In 1900, Fort Sherman was abandoned. Coeur d'Alene's economy and population continued to grow and the need for higher education soon became evident. It wasn't until the area began to emerge from the Great Depression that the dream of higher education became a reality.

The roots of NIC began during the Great Depression. Moritz Brakemeyer was the local proponent of the idea of a community college and was backed by the support of community members and organizations. He became the first president of Coeur d'Alene Junior College, which was organized on Aug. 10, 1933, as a public junior college and housed on the third floor of the City Hall. Enrollment for the first year was 55 students, and on June 1, 1934, five students received diplomas.

In 1939, the Idaho Legislature passed a bill establishing the organization and funding for junior colleges. Kootenai County taxpayers enthusiastically endorsed North Idaho Junior College, which became the new name, as well as created property taxes as a means of funding. 
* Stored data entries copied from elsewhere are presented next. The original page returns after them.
{"formula": "w-boron nitride", "sg": "P6₃mc", "xc": "LDA", "remark": "doubtful: it includes the strain energy of another functional's geometry", "energy relative to the Fmm2 structure [meV/atom]": -48.21}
Computed values

We ran SevenNet-0 (machine-learned potential) on Ta3TeS (#63) (remark: doubtful: it includes the strain energy of another functional's geometry) and found that its formation energy from the elements is -0.6 eV/atom.
We ran PBEsol on AgSi2As3 (#9) and found that its formation energy from the elements is 0.0 eV/atom.
We ran r²SCAN+D3(BJ)-ATM on Pt3Pd2Zn4 (#164) and found that its formation energy from the elements is -0.5 eV/atom.
We ran PBEsol on Ca2MgAsSb (#36) and found that its formation energy from the elements is -1.0 eV/atom.
When FeCu4SeS3 (Cm) is calculated with PBEsol, the formation energy from the elements is -0.3 eV/atom.
When Sc2ZrPd (#123) is calculated with SevenNet-0 (machine-learned potential) (remark: doubtful: it relaxed to a cell whose proportions differ from the given one's by over 8%), the formation energy from the elements is -0.5 eV/atom.
We ran PBEsol on Cu2RhSe4 (#10) and found that its formation energy from the elements is -0.3 eV/atom.
We ran MACE-MPA-0 (machine-learned potential) on SrScAs (I4/mmm) and found that its formation energy from the elements is -0.9 eV/atom.
When Co3Ni4 (I4/mmm) is calculated with vdW-DF (remark: doubtful: it includes the strain energy of another functional's geometry), the formation energy from the elements is 0.0 eV/atom.
When Sc4PtNi3 (#166) is calculated with MACE-MPA-0 (machine-learned potential), the formation energy from the elements is -0.7 eV/atom.
We ran r2SCAN on Mg2Ir2Al (#71) and found that its formation energy from the elements is -0.6 eV/atom.
When In8Al4P6Sb3As3 (#8) is calculated with PET-OMat-S (machine-learned potential), the formation energy from the elements is -0.2 eV/atom.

LAK on r2SCAN geometries predicts that a Ga atom (bonded to 4 O; 3.63 Å from the defect) at an O vacancy holding one H (charge +1; as H on metal; the missing O was bonded to 2 In, 1 Ga and 1 Zn; nearest metals Ga at 1.8 Å, Zn at 2.0 Å, In at 2.5 Å, In at 3.1 Å and In at 3.7 Å) in amorphous InGaZnO4 of low density (5.24 g/cm³) (remark: such values missed their lab check; a learned potential made the glass; the sign means little, as η is near 1) has a quadrupole coupling C_Q of ⁷¹Ga of -14.0 MHz.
First-principles data

formula  case  theory  remark  ground-state QTAIM charge of O [e]  atoms-in-molecules (AIM) charge on O with the core vacancy present and its charge counted [e]
surface of dried amorphous SiO2, with exposed Si atoms under strain and 1.4 free OH per square nanometre  surface O atom (bonded to Si, and to Hf of the adsorbate; 0.1 Å above the adsorbate-free surface's top heavy atom) beside reacted HfCp2Me2 (split into C11H13Hf (on O) and CH3 (on Si)), surface concentration Γ = 0.69 nm⁻²  r2SCAN on r2SCAN+rVV10 geometries  one small patch, and a learned potential made the glass; the surface is metastable, as it has a lower form; other products may be lower  -1.46  -0.83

Simulation summary

Q: What does PET-OMat-S (machine-learned potential) give for AlBi2Ga in P-4m2, tetragonal?
A: The atomic volume is 33.8 Å³/atom.

Q: What does DFT-LDA give for CGeSi2 in P-4m2, tetragonal?
A: The atomic volume is 14.5 Å³/atom.

Q: What does SevenNet-0 (machine-learned potential) give for cubic perovskite CaO3Sn?
A: The atomic volume is 13.4 Å³/atom.
In experiments on it, the volume is 12.28 Å³/atom (diffraction).

Task: estimate the GGA-PBEsol result for O8Si3Sn in Cmmm, orthorhombic.
Answer: atomic volume 8.9 Å³/atom

Task: estimate the GGA-PBE result for MgCdZn2O4 in Amm2.
Answer: atomic volume 14.0 Å³/atom

Q: What does PBE+D3(BJ) give for BiSbSe2Te in R3m?
A: The atomic volume is 28.9 Å³/atom.

Q: What does PBEsol+D3 give for Cd2SSe in Cm, monoclinic?
A: The atomic volume is 25.8 Å³/atom.

Q: What does SevenNet-0 (machine-learned potential) give for Mg2AsCl in R-3m?
A: The atomic volume is 21.7 Å³/atom.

Computed values

Ge8SiC7 (No. 156), at 1 GPa by GFN1-xTB (tight binding) => theoretical electronic band gap 0.00 eV
Au2Nb3 (No. 139) by r2SCAN meta-GGA => E_form -0.20 eV/atom
HgN6 (No. 14), +1.5% biaxial strain in the (100) plane, other dimensions held by rev-vdW-DF2 => mean nearest-neighbor separation 1.308 angstrom, smallest first-neighbour distance of nitrogen 1.153 angstrom, distance from N to its farthest first-shell neighbor 1.231 angstrom
La2Mg2Sb2P (No. 139) by DFT (PBEsol) (remark: without LO-TO splitting) => highest optical phonon frequency at Γ 532 cm-1
Al3Rh2Fe (No. 123) by MACE-MPA-0 (machine-learned potential) => G_Hill 117.0 GPa, Hill Young's modulus EH 292.0 GPa, elastic constant C11 323.1 GPa, elastic constant C12 119.3 GPa, elastic constant C13 127.3 GPa, elastic constant C33 344.9 GPa
Rh5Pd3W (No. 44) by optB88-vdW => mean density of states in a window of roughly ±0.2 eV centred on EF 1.013 states/eV per atom
W2TaS6 (No. 8), -1.6% uniaxial strain along [010] by r2SCAN+D3(BJ) => lattice parameter a 12.31 angstrom, lattice parameter b 3.178 angstrom, lattice constant c 9.631 angstrom, theoretical density 7.553 g/cm³, mean nearest-neighbor separation 2.410 angstrom, smallest first-neighbour distance of tantalum 2.428 angstrom
tetragonal U3Si, +1.2% biaxial strain in the (100) plane by GAM => mean density of states in a window of roughly ±0.2 eV centred on EF 2.574 states/eV per atom
PdY8 (No. 189) by SevenNet-l3i5 (machine-learned potential) (remark: without LO-TO splitting) => highest optical phonon frequency at Γ 126 cm-1
Au4PtCr3 (No. 10), +2.4% uniaxial strain along [100], other dimensions held by HSE06 hybrid DFT => theoretical electronic band gap 0.00 eV
Sc3Mg5 (No. 139) by HSE06 hybrid DFT => cell volume per atom 23.0 A^3/atom
RhCo3Pt2 (No. 25) by WC => net magnetization 1.15 Bohr magnetons per atom
Nb3B4 (No. 71), +1% biaxial strain in the (100) plane by HSE06 hybrid DFT => theoretical electronic band gap 0.00 eV; vs lab value: unstrained Nb3B4 (Immm): band gap 0 eV (metallic, no gap)
CuCo2 (No. 140) by MACE-MPA-0 (machine-learned potential) => cell volume per atom 12.0 A^3/atom
In2CaSr2As4 (No. 12) by DFT (PBEsol) => E_form -0.80 eV/atom
TaP (No. 109), +0.8% uniaxial strain along [110] by r2SCAN meta-GGA => theoretical electronic band gap 0.00 eV; vs lab value: unstrained TaP (I41md): band gap 0 eV (metallic, no gap)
Computed values

Within HSE06, TiIrAl₂ (Cmmm) is found to have a volume of 14.8 Å³ per atom. Within MACE-MPA-0+D3(BJ) (machine-learned potential), AgIrS₂ (R3̄m) is found to have a volume of 17.3 Å³ per atom. Zr3Se4Te2 (P3m1) was studied in r2SCAN+D3(BJ), where its volume equals 27.3 Å³ per atom. Experimentally, BaSi2 (P-3m1) has a volume of 25.20 Å³/atom (diffraction). Within PET-OMAD-S (machine-learned potential), trigonal BaSi2 (P-3m1) is found to have a volume of 24.6 Å³ per atom. Within HISS, Ba₂OsH₆ (Fm3̄m) is found to have a volume of 14.3 Å³ per atom. Experiment gives CaGeO3 (Pnma) a volume of 10.32 Å³/atom (diffraction). Within r²SCAN, cubic CaGeO3 perovskite (Pm-3m) is found to have a volume of 10.4 Å³ per atom. Within r2SCAN+D3(BJ)-ATM, RbTaF6 (Fm-3m) (+1% uniaxial strain along [001]) is found to have a volume of 26.2 Å³ per atom. Within PBEsol, Ba₂Fe₂Rh₂BiAs₃ (C2) is found to have a volume of 21.2 Å³ per atom. Within SevenNet-0 (machine-learned potential), ScZrS (P4/nmm) is found to have a volume of 19.8 Å³ per atom. Y₂ScCu₃O₆ (C2/m) was studied in LDA, where its volume equals 13.8 Å³ per atom. CdGePBi (I2₁2₁2₁) was studied in BEEF-vdW, where its volume equals 29.6 Å³ per atom. Sr₂Ca₂IBr₇ (Cm) was studied in rev-vdW-DF2, where its volume equals 35.6 Å³ per atom. Within HISS, Au2Ag2In3Sn5 (Fmm2) is found to have a volume of 24.6 Å³ per atom. Within r²SCAN, Ir₂CuZn (P4mm) ([100] axis strained uniaxially by -1.5%) is found to have a volume of 13.4 Å³ per atom. Mg₂Si₂P₃Sb (C2) was studied in PET-OMat-S (machine-learned potential), where its volume equals 23.2 Å³ per atom. Within PBEsol, GaInAsBi (P3m1) is found to have a volume of 29.9 Å³ per atom. Within MACE-MPA-0 (machine-learned potential), NaCuC₂ (P4/mmm) ([100] axis strained uniaxially by +1%) is found to have a volume of 17.9 Å³ per atom. Sc₃OsRuAu (I4/mmm) was studied in r2SCAN+SOC, where its volume equals 17.2 Å³ per atom. Within rVV10, Ti₃S₅Se (Cm) is found to have a volume of 20.1 Å³ per atom. HfRuIrSi2 (I-4m2) was studied in MACE-MPA-0 (machine-learned potential), where its volume equals 15.6 Å³ per atom. Ni₃In₂Sn (P6/mmm) was studied in r²SCAN, where its volume equals 17.0 Å³ per atom. TlLaTe₂ (R3m) was studied in PET-MAD-S 1.6 (machine-learned potential), where its volume equals 39.1 Å³ per atom. Hf₂Ti₂SSe₇ (P3m1) was studied in rVV10, where its volume equals 23.8 Å³ per atom. SrPd₂Ga (R3̄m) was studied in r2SCAN+SOC, where its volume equals 22.0 Å³ per atom.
Cd1 Zn9 (space group Amm2) (+1.5% biaxial (001) strain at constant perpendicular cell length) was studied in PBEsol (remark: doubtful), where its strain energy equals 3.251 meV/atom.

Calculated properties

| Crystal | Symmetry | System | Theory | Remark | Result |
|---|---|---|---|---|---|
| MgAl₂H₈ (magnesium alanate) | - | nanosheet, in-plane strain: +1.5%, biaxial | LAK | - | electron effective mass 0.40 electron masses |
| Al1 B1 N2 | R3m | at a pressure of 5 GPa | PBEsol | - | lowest optical phonon at the zone centre (negative if imaginary) 299.9 cm⁻¹; mean electronic relative permittivity 4.856; long-wavelength refractive index (mean over directions) 2.204; birefringence (extraordinary less ordinary index) -0.009 |
| As1 In2 Sb1 | P4̄m2 | - | r²SCAN+rVV10 | doubtful: it includes the strain energy of another functional's geometry | formation energy -0.2 eV per atom |
| tantalum titanium oxide TaTi₃O₈ | C222 | - | PBE | doubtful | density of states within about 0.4 eV of the Fermi level 0.367 states/eV per atom; spin polarisation near the Fermi level 27.91 % |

DFT results

DFT-PBEsol run on RbLiTa2O6 (R32) finished: cell volume per atom = 12 Å^3/atom
MACE-MPA-0 (machine-learned potential) run on PdNiGeSi (Pmn21), (001)-plane biaxial strain: -2% finished: cell volume per atom = 14 Å^3/atom
DFT-PBEsol run on HfZrN (Cmmm), (100)-plane biaxial strain: -2.4% finished: cell volume per atom = 15 Å^3/atom
SevenNet-0 (machine-learned potential) run on SnSi3Ge4 (I-42m) finished: cell volume per atom = 23 Å^3/atom
DFT-PBE run on InGa2B3N6 (P3m1) finished: cell volume per atom = 9 Å^3/atom
PBE+D3(BJ) run on NbSSe (P-6m2), uniaxial strain ∥ [0001]: +3% finished: cell volume per atom = 20 Å^3/atom
EAM (force field) run on Cu2Al3 (P-3m1) finished: cell volume per atom = 16 Å^3/atom
MACE-MPA-0 (machine-learned potential) run on RbLaSn2O6 (I-42m) finished: cell volume per atom = 14 Å^3/atom
PBEsol+D3(BJ) run on wurtzite GaAs (P63mc) finished: cell volume per atom = 23 Å^3/atom; vs experiment: GaAs (F-43m): volume = 22.59 Å³/atom (diffraction)
SevenNet-l3i5+D3(BJ) (machine-learned potential) run on In3GaSe3S (P3m1), (0001)-plane biaxial strain: -0.75% finished: cell volume per atom = 27 Å^3/atom
SevenNet-l3i5+D3(BJ) (machine-learned potential) run on willemite-II Si3N4 finished: cell volume per atom = 10 Å^3/atom; vs experiment: Si3N4 (P63/m): volume = 10.40 Å³/atom (295 K, diffraction)
DFT-r2SCAN run on damiaoite (PtIn2) finished: cell volume per atom = 22 Å^3/atom; vs experiment: volume = 21.37 Å³/atom (diffraction)
DFT-PBEsol run on MgZnO2 (Pm) finished: cell volume per atom = 12 Å^3/atom
DFT-PBEsol run on BaLaAl2Ge2 (Pmm2) finished: cell volume per atom = 25 Å^3/atom
PET-OMat-S (machine-learned potential) run on brunogeierite (GeFe2O4) finished: cell volume per atom = 11 Å^3/atom; vs experiment: volume = 10.63 Å³/atom (diffraction)
GFN1-xTB (tight binding) run on Al5P2As3 (Cm) finished: cell volume per atom = 21 Å^3/atom
PET-OMat-S (machine-learned potential) run on CoPt3GeSi3 (Pm), uniaxial strain ∥ [100]: -0.75% finished: cell volume per atom = 15 Å^3/atom
DFT-PBEsol run on W3Mo5N8 (P-3m1), at p = 3 GPa finished: cell volume per atom = 10 Å^3/atom
DFT-PBE run on Mn (Fm-3m), at p = 8 GPa (remark: doubtful) finished: cell volume per atom = 11 Å^3/atom; vs experiment: Mn (I-43m) at ambient pressure: volume = 12.21 Å³/atom (298 K, diffraction)
DFT-r2SCAN run on YGa2 (P6/mmm), uniaxial strain ∥ [0001]: +3% finished: cell volume per atom = 21 Å^3/atom; vs experiment: unstrained YGa2 (P6/mmm): volume = 21.10 Å³/atom (diffraction)
DFT-PBE run on Be2Mo (Fd-3m), at p = 9 GPa finished: cell volume per atom = 10 Å^3/atom
PET-MAD-S 1.6 (machine-learned potential) run on CrN (P-6m2) finished: cell volume per atom = 8 Å^3/atom; vs experiment: CrN (Fm-3m): volume = 8.92 Å³/atom (diffraction)
PET-MAD-S 1.6 (machine-learned potential) run on Pb2Hg3SeTe4 (Imm2) finished: cell volume per atom = 37 Å^3/atom
DFT-r2SCAN run on RuPt (P-6m2), (11-20)-plane biaxial strain: +3% finished: cell volume per atom = 15 Å^3/atom
GFN1-xTB (tight binding) run on GaAl3As4 (Pm) finished: cell volume per atom = 22 Å^3/atom
DFT-PBE run on BaIn2SbP (P63mc) finished: cell volume per atom = 33 Å^3/atom
PBE+D3(BJ) run on V2WMoS8 (Pmm2), (010)-plane biaxial strain: +0.75% finished: cell volume per atom = 17 Å^3/atom
SevenNet-l3i5 (machine-learned potential) run on LaPd5 (P6/mmm) finished: cell volume per atom = 19 Å^3/atom; vs experiment: volume = 17.97 Å³/atom (diffraction)
DFT-PBEsol run on zincblende CdTe, (110)-plane biaxial strain: -1% finished: cell volume per atom = 34 Å^3/atom; vs experiment: unstrained CdTe (F-43m): volume = 34.01 Å³/atom (diffraction)
PET-OMAD-S (machine-learned potential) run on Li2PbNAs (P4/mmm) finished: cell volume per atom = 16 Å^3/atom
DFT-PBE run on BaCaSb4 (Pm), +0.8% biaxial strain in the (001) plane finished: cell volume per atom = 33 Å^3/atom
DFT (LDA) run on BaHfO2S (P4/mmm), at p = 3 GPa finished: cell volume per atom = 17 Å^3/atom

In 1949, the college moved onto the land where the Coeur d'Alene Indians used to gather, hunt, fish, dance and feast. The former site of Fort Sherman was donated to the college by the Winton family.

In 1971, the college name changed from North Idaho Junior College to North Idaho College.

In 1997, North Idaho College and the Coeur d'Alene Tribe joined hands to formulate the Nine-Point Agreement, which honors the Coeur d'Alene Tribe and identifies ways to support Native American students and cultural programming on the college campus. The history of Yap-Keehn-Um comes full circle as North Idaho College and the Coeur d'Alene Tribe respect and honor the history of this land. 

North Idaho College has become not only the educational center of North Idaho but remains a gathering place for all people.

NIC celebrated its 75th birthday throughout the 2008-2009 academic year with a variety of events that honored and commemorated NIC's long history and the role it has played in our region.

As part of the celebration, the book “The Gathering Place: A History of North Idaho College” was released by author and NIC Instructor Fran Bahr.

NIC’s Molstead Library Digital Collection has an extensive archive of historical material from the college’s history.